As humans we have a natural instinct to look for patterns in music and to listen for the intervals and individual notes. But the amazing multiplicity of elements in Eno’s music enable the listener to appreciate and evaluate sound on its own terms irrespective of its independent instrumental components or cultural influences. The music is just there as a kind of idealized atmospheric state that demands from the listener no conscious attention, effort or concentration. The soft tones have a floating, mellow quality, gradually building up and receding back again. The reverberation also gives the piece an ethereal haunted quality that slowly shifts over time as the patterns overlay, interweave, merge and repeat against one another.
This omnipresent music pervading the exhibition space allows listeners to become totally immersed and temporarily give themselves over to it, so they can ‘float off’ into the ethereal space of the installation. Although they hear varied clustering and combinations of the same basic elements, their experience of the music is unique to each specific moment in time as the piece progresses. This overall configuration of sound at Ara Pacis provides a spatial dimension beyond stereo so that the musical composition assumes the form of a ‘sound sculpture’.

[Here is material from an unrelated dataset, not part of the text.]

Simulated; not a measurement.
{"formula": "BiF5", "space_group": "C2/c", "property": "refractive index and optical absorption", "method": {"name": "r²SCAN+rVV10 by independent particles, moved to HSE06's gap, without excitons, local fields, phonons or spin–orbit coupling", "program": "dft", "known_error": "In our tests on 54 crystals with direct gaps over 1.2 eV, it missed the refractive index measured below the gap by 3% on average, while Abbe numbers were about a quarter too high, and absorption near the edge was often only half the measured."}, "notes": ["Local fields would lower the index and the absorption most for light polarised perpendicular to its chains. If p, d or f levels of Bi form a band edge, spin–orbit coupling mixes them, which can brighten a weak or forbidden transition, though not one that parity forbids, and can shrink the spread between polarisations.", "The onsets rest on HSE06's gap, which is too narrow in such halides, and leave out excitons, which lower a real edge and so take back part of that error. In our tests on five, that gap lay from 1.5 eV under the measured edge of absorption to 0.3 above it.", "The remaining notes are on the crystal's structure and ground state.", "The gap of a halide in r²SCAN+rVV10 is typically 25 to 35% too narrow, by our tests."], "values": {"refractive_index_at_long_wavelengths": 1.61, "electronic_permittivity": 2.6, "refractive_index_at_589_nm": 1.64, "refractive_index_at_589_nm_by_polarisation": {"at 44° from c": 1.57, "along b": 1.66, "at 29° from a": 1.69}, "birefringence_at_long_wavelengths": 0.106, "birefringence_at_589_nm": 0.118, "abbe_number": 31, "onset_of_direct_absorption_at_1_per_μm_eV": 4.56, "onset_above_band_gap_eV": 0.38, "onset_of_direct_absorption_at_10_per_μm_eV": 4.9, "direct_absorption_at_589_nm_per_μm": 0, "efficiency_of_an_ideal_solar_cell_0.5_μm_thick_by_direct_absorption_percent": 0.0}, "structure": {"cell": {"a": 5.129, "b": 9.486, "c": 7.578, "beta": 104.57}, "sites": [["Bi", "4c", 0.25, 0.25, 0], ["F", "4e", 0, 0.6706, 0.25], ["F", "8f", 0.055, 0.1467, 0.4486], ["F", "8f", 0.1739, 0.412, 0.1401]], "relaxed_in": "r²SCAN+rVV10", "starting_structure": "a calculated one from the Materials Project"}, "ground_state": {"method": "r²SCAN+rVV10", "program": "dft", "energy_above_hull_meV_per_atom": 17, "magnetic_order": "none"}, "notes_on_the_results": {"notes": ["Every transition is moved up by 1.46 eV, which makes the least direct gap 4.27 eV, as in HSE06. The band gap in HSE06 is 4.18 eV, and without phonons nothing is absorbed between the two.", "The transition across r²SCAN+rVV10's least direct gap, at Γ, is forbidden or nearly so: its Kane energy 2|p|²/m is under 0.01 eV. The first transition at that point whose mean Kane energy is 1 eV or more lies 1.72 eV higher.", "Some polarisation reaches 1 per μm at 4.54 eV, and at 4.77 eV all of them do, a spread of 0.23 eV. The first polarisation lies along b and the last at 38° from c, 90° apart.", "Up to 11 eV, the mean ε₂, smoothed by 0.1 eV, has peaks of 1.4 at 6.2 eV and 4.3 at 8.2 eV.", "The remaining notes are on the crystal's structure and ground state.", "The crystal's relaxation began in space group P2_1/c with 24 atoms in the primitive cell, and ended within 0.03 Å of the higher symmetry of space group C2/c.", "The crystal lies 17 meV per atom above another structure of this formula, a measured one (COD 1537392) in space group I4/m."]}, "run_times": {"this_property": ["HSE06 single point with band energies (12 atoms, 75 k-points, bands at 6 k-points): 22 s on 16 vCPUs (AMD EPYC).", "r²SCAN+rVV10 single point with independent-particle optics (12 atoms, 96 k-points, 24-point k-mesh for the optics, 88 bands, k·p interpolation between the k-points): 52 s on 4 vCPUs (Intel Xeon).", "r²SCAN+rVV10 single point with independent-particle optics (12 atoms, 96 k-points, 1 k-point for the optics, 20 empty bands): 28 s on 4 vCPUs (Intel Xeon).", "Together these used 11 vCPU-minutes."]}}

Eno and Paladino take the idea of transforming the structure of their works using repeated fragments, to embody inter-relationships in new dimensions of time and space. In expanding and building up the individual sounds or visual motifs, these fragments are reunited to become a consistent and harmonious totality. They establish complex and multifaceted connections that can be read formally as well as emotionally, physically and psychologically. This interplay of various elements in a rhythmic pattern with the spaces or intervals between them, links the orchestrated with the random. Paladino feels that this reliance on chance also possesses an element of artistic destiny and unity rather than sheer randomness. Combined with Eno’s music his installation is imbued with a coherent sense of ebb and flow, between the polarities of transience and continuity, creating a provisional state of emergence, the counterpoint between the formless and the formed.
In experiencing the Ara Pacis installation the viewer, also the listener, is not simply in the work as a part of it but still in the role of seeing and hearing it by being inside of it. They are neither excluded nor totally included in the work, which acts like a map allowing them to explore imaginary places in their psyche outside ordinary experience.